The Author and the Congressman

The Author

In my childhood, I watched my evangelical classmates devour the Left Behind series, curious what a Mormon analogue would look like.

Lo and behold, in 2003 Deseret Book published a novel titled The Brothers. Befitting his history as a military pilot, the author had previously focused on military techno-thrillers, and the book series to which The Brothers was a prologue — The Great and Terrible — was mostly of that genre. 

While it turned out that The Great and Terrible was not exactly comparable to Left Behind — it wasn’t about the end of days — The Brothers did not disappoint. I unironically love the book as a ingenuous crystallization of a certain moment in Mormon political theology, projected back into a narrative set in the premortal, pre-Earth life.

The author prefaces the book with an Author’s Note, in which he admits that he “was forced to take author’s license in many of the details presented in this book. The simple fact is that we know very little of what life was like for us in the premortal world, and the war in heaven is a mystery we know even less about. Yet any literary work, especially fiction, requires some sense of time, location, conflict, and description in order for readers to allow themselves to be pulled into the story.” Without these, he says, “the story turns out to be little more than a series of conversations.”

**Work item:**
According to the Author's Note quoted in the text about the novel The Brothers, any literary work requires some sense of certain things. List all of them.

**Dataset:**
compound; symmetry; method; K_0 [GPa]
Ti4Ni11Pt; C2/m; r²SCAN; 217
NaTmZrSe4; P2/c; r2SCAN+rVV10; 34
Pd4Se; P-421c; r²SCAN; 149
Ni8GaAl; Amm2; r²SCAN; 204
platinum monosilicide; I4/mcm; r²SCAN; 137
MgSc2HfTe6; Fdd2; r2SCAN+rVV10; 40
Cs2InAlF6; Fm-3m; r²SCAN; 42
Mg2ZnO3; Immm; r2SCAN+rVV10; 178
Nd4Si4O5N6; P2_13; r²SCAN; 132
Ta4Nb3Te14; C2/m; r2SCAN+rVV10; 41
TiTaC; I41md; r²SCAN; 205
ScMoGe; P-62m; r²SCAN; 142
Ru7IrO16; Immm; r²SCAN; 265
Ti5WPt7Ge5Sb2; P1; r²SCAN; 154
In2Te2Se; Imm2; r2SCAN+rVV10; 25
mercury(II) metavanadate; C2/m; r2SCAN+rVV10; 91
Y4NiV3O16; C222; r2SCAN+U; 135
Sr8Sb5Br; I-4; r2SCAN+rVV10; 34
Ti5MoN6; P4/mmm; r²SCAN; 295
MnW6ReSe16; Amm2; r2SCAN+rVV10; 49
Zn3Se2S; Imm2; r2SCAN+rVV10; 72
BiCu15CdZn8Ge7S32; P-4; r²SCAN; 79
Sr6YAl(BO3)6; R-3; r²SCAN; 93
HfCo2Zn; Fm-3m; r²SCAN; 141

==

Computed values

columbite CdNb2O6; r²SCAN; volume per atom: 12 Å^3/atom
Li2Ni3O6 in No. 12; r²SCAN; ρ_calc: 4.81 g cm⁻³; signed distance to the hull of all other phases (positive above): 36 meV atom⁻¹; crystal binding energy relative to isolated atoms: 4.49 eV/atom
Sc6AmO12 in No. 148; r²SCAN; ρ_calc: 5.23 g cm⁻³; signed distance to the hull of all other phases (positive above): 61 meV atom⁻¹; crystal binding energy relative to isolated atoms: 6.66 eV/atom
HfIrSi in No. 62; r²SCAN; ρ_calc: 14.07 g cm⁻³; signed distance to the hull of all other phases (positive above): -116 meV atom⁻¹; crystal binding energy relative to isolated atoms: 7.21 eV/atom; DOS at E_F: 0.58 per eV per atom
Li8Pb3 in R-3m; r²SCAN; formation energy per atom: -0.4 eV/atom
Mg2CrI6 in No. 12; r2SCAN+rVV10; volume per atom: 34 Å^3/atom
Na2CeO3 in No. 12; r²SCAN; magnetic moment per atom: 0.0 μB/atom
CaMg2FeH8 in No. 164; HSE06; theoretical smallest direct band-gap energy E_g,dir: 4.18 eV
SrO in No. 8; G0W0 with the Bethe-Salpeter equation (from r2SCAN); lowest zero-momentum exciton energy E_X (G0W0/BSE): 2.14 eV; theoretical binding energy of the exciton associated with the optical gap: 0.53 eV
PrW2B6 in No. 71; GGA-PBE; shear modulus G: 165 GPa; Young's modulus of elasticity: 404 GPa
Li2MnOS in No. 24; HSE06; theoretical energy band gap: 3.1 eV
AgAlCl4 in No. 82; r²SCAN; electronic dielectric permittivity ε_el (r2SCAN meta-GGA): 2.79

**Exercise result:**
- time
- location
- conflict
- description